Document text:
────────
In practice, both BPM and Orchestration tools enable the graphical representation of a business process. The distinction is that Orchestration may be expressed through Vendor-Neutral BPEL (Business Process Execution Language), while BPM is expressed via Vendor Specific BPMN (Business Process Modeling Notation). This is another reason to avoid BPM tools at the SOA/Enterprise Level.
In cases where a BPM Tool implements the Ws * specifications, it is an Orchestration Engine for all practical purposes. The distinction again being that BPM tools rely on Vendor-Specific BPMN and Orchestration tools rely on Vendor-Neutral BPEL.
In cases where both BPM and Orchestration need to coexist, limit BPM to application architecture (e.g. MVC style) and let Orchestration promote the sharing of enterprise assets.
An ESB is an entirely different animal. It should used for asynchronous, rather than synchronous processes and relies on a different set of design patterns (i.e. Service Broker, Asynchronous Queuing, Intermediate Routing, and the Content Enricher patterns)
What are the differences between service orchestration and service choreography from an intra-organization point of view.
Basic technologies (such as XML, SOAP, WSDL) provide means to describe, locate, and invoke services as an entity in its own right. However, these technologies do not give a rich behavioral detail about the role of the service in more complex collaboration. This collaboration includes a sequence of activities and relationships between activities, which build the business process. There are two ways to build this process: service orchestration and service choreography.
Service orchestration
Service orchestration represents a single centralized executable business process (the orchestrator) that coordinates the interaction among different services. The orchestrator is responsible for invoking and combining the services.
The relationship between all the participating services are described by a single endpoint (i.e., the composite service). The orchestration includes the management of transactions between individual services. Orchestration employs a centralized approach for service composition.
Service Choreography
Service choreography is a global description of the participating services, which is defined by exchange of messages, rules of interaction and agreements between two or more endpoints. Choreography employs a decentralized approach for service composition.
────────
Task objective:
According to the text on service orchestration and choreography, what kind of approach does choreography employ for service composition?

Dataset extract:
────────
potential": 56, "by DFT, until clearly higher": 1}, "in_PBE0-D3(BJ)": {"bonds_to_the_centre": [{"ligand": "OtBu", "count": 6, "distances_Å": {"Mo–O": 1.89}, "bond_order": 0.85, "relaxed_force_constant_N_per_m": 269, "ligand's_intrinsic_charge_e": -0.32}], "angles_degrees": {"O–Mo–O": [87, 89, 90, 91, 92, 177, 178]}, "centre's_charge_e": {"intrinsic": 1.9, "Bader": 2.99}, "dipole_moment_D": 0.4, "highest_filled_level_eV": -6.86, "orbital_gap_eV": 4.69, "zero_point_energy_kJ_per_mol": 1985.4, "entropy_at_298_K_J_per_mol_K": 983, "strongest_harmonic_infrared_bands_[cm⁻¹,km/mol]": [[547, 652], [798, 215], [983, 1964], [1207, 1014], [3139, 394]], "atoms_Å": "Mo 0.000 0.000 0.000; C 3.062 -1.187 2.692; C 2.857 -0.329 1.450; C 3.221 1.117 1.758; C 3.699 -0.855 0.295; O 1.496 -0.405 1.082; H 2.422 -0.840 3.505; H 4.100 -1.131 3.024; H 2.823 -2.231 2.489; H 3.003 1.753 0.904; H 2.653 1.488 2.612; H 4.284 1.194 1.995; H 3.526 -0.263 -0.602; H 4.760 -0.813 0.550; H 3.436 -1.890 0.072; C -0.710 -2.582 2.581; C -0.632 -2.925 1.100; C -1.836 -3.761 0.688; C 0.662 -3.672 0.800; O -0.674 -1.727 0.352; H -0.740 -3.494 3.181; H 0.157 -1.993 2.876; H -1.611 -2.001 2.783; H -1.818 -3.947 -0.387; H -1.830 -4.721 1.207; H -2.762 -3.240 0.934; H 0.756 -4.539 1.457; H 0.684 -4.024 -0.231; H 1.514 -3.015 0.958; C 0.133 2.998 -2.265; C 1.204 2.709 -1.223; C 1.479 3.968 -0.411; C 2.486 2.226 -1.892; O 0.732 1.713 -0.337; H -0.766 3.378 -1.780; H 0.489 3.749 -2.972; H -0.128 2.094 -2.811; H 1.874 4.755 -1.058; H 0.562 4.330 0.054; H 2.211 3.771 0.374; H 2.802 2.939 -2.656; H 3.292 2.129 -1.164; H 2.325 1.256 -2.356; C -0.239 0.905 3.767; C -1.122 1.454 2.654; C -2.585 1.345 3.062; C -0.748 2.898 2.355; O -0.928 0.676 1.493; H -0.324 1.532 4.657; H -0.534 -0.110 4.028; H 0.802 0.890 3.449; H -2.853 0.299 3.224; H -3.241 1.753 2.293; H -2.762 1.893 3.990; H -0.922 3.522 3.234; H 0.302 2.965 2.076; H -1.344 3.288 1.529; C -3.616 -0.472 -0.308; C -2.902 0.544 -1.190; C -3.295 0.347 -2.647; C -3.229 1.965 -0.753; O -1.505 0.342 -1.097; H -3.310 -0.356 0.731; H -4.697 -0.336 -0.378; H -3.369 -1.484 -0.626; H -2.755 1.051 -3.282; H -4.366 0.514 -2.780; H -3.062 -0.667 -2.975; H -2.834 2.151 0.243; H -4.310 2.118 -0.738; H -2.790 2.687 -1.442; C 2.159 -1.992 -3.002; C 0.792 -1.364 -2.769; C 0.449 -0.400 -3.898; C -0.279 -2.444 -2.687; O 0.870 -0.637 -1.556; H 2.167 -2.559 -3.935; H 2.408 -2.667 -2.182; H 2.929 -1.221 -3.058; H 1.207 0.378 -3.992; H 0.392 -0.938 -4.846; H -0.515 0.069 -3.707; H -1.241 -2.006 -2.426; H -0.367 -2.947 -3.652; H -0.027 -3.185 -1.933"}}, {"species": "NH3", "name": "ammonia", "formula": "H3N", "smiles": "N", "spin": "singlet"}, {"species": "Mo(NH2)(OtBu)5", "name": "amidopentakis(tert-butoxo)molybdenum", "formula": "C20H47MoNO5", "spin": "singlet", "starts_relaxed": {"by the learned potential": 56, "by DFT, until clearly higher": 2}, "in_PBE0-D3(BJ)": {"bonds_to_the_centre": [{"ligand": "NH2", "count": 1, "distances_Å": {"Mo–N": 1.985}, "bond_order": 0.93, "relaxed_force_constant_N_per_m": 290, "ligand's_intrinsic_charge_e": -0.28}, {"ligand": "OtBu", "count": 2, "distances_Å": {"Mo–O": 1.892}, "bond_order": 0.84, "relaxed_force_constant_N_per_m": 282, "ligand's_intrinsic_charge_e": -0.32}, {"ligand": "OtBu", "count": 2, "distances_Å": {"Mo–O": 1.87}, "bond_order": 0.89, "relaxed_force_constant_N_per_m": 310, "ligand's_intrinsic_charge_e": -0.29}, {"ligand": "OtBu", "count": 1, "distances_Å": {"Mo–O": 1.919}, "bond_order": 0.8, "relaxed_force_constant_N_per_m": 222, "ligand's_intrinsic_charge_e": -0.36}], "angles_degrees": {"N–Mo–O": [84, 85, 92, 95, 176], "O–Mo–O": [85, 88, 89, 90, 92, 95, 96, 169, 173]}, "centre's_charge_e": {"intrinsic": 1.85, "Bader": 2.92}, "dipole_moment_D": 1.42, "highest_filled_level_eV": -6.37, "orbital_gap_eV": 4.31, "zero_point_energy_kJ_per_mol": 1722.8, "entropy_at_298_K_J_per_mol_K": 894, "strongest_harmonic_infrared_bands_[cm⁻¹,km/mol]": [[550, 440], [985, 543], [996, 739], [1209, 684], [3135, 372]], "atoms_Å": "Mo 0.000 0.000 0.000; N 1.744 -0.328 0.888; H 2.081 -1.240 1.152; H 2.465 0.371 0.975; C -1.567 1.828 -2.814; C -2.286 0.673 -2.128; C -2.334 -0.548 -3.037; C -3.693 1.092 -1.721; O -1.603 0.331 -0.949; H -2.080 2.099 -3.739; H -1.545 2.702 -2.161; H -0.541 1.548 -3.045; H -2.860 -1.364 -2.538; H -2.860 -0.315 -3.966; H -1.323 -0.877 -3.273; H -4.194 0.271 -1.206; H -4.284 1.369 -2.597; H -3.648 1.947 -1.044; C -1.275 -3.917 0.832; C -0.180 -3.212 0.044; C 1.189 -3.674 0.525; C -0.355 -3.479 -1.444; O -0.307 -1.824 0.272; H -2.256 -3.563 0.514; H -1.226 -4.995 0.662; H -1.167 -3.731 1.901; H 1.314 -3.450 1.587; H 1.983 -3.186 -0.039; H 1.290 -4.753 0.393; H 0.362 -2.900 -2.023; H -0.215 -4.540 -1.658; H -1.357 -3.187 -1.762; C -2.755 -0.836 2.510; C -1.476 -0.070 2.820; C -0.460 -0.951 3.535; C -1.796 1.154 3.668; O -0.932 0.375 1.599; H -2.538 -1.684 1.863; H -3.462 -0.184 1.996; H -3.218 -1.202 3.430; H -0.860 -1.290 4.493; H 0.461 -0.396 3.716; H -0.218 -1.821 2.927; H -2.509 1.798 3.151; H -2.235 0.852 4.621; H -0.893 1.730 3.873; C -0.724 3.554 0.840; C 0.684 3.033 0.585; C 1.432 3.966 -0.355; C 1.446 2.868 1.893; O 0.586 1.777 -0.060; H -0.684 4.517 1.353; H -1.282 2.846 1.449; H -1.252 3.688 -0.104; H 1.515 4.962 0.084; H 2.436 3.589 -0.554; H 0.901 4.049 -1.305; H 2.478 2.567 1.703; H 1.466 3.813 2.439; H 0.969 2.110 2.513; C 2.912 -1.396 -2.038; C 1.948 -0.311 -2.500; C 2.615 1.054 -2.385; C 1.544 -0.571 -3.947; O 0.764 -0.321 -1.732; H 3.832 -1.352 -2.624; H 3.163 -1.260 -0.987; H 2.475 -2.387 -2.171; H 2.937 1.238 -1.360; H 3.488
────────
Problem solution:
A decentralized approach.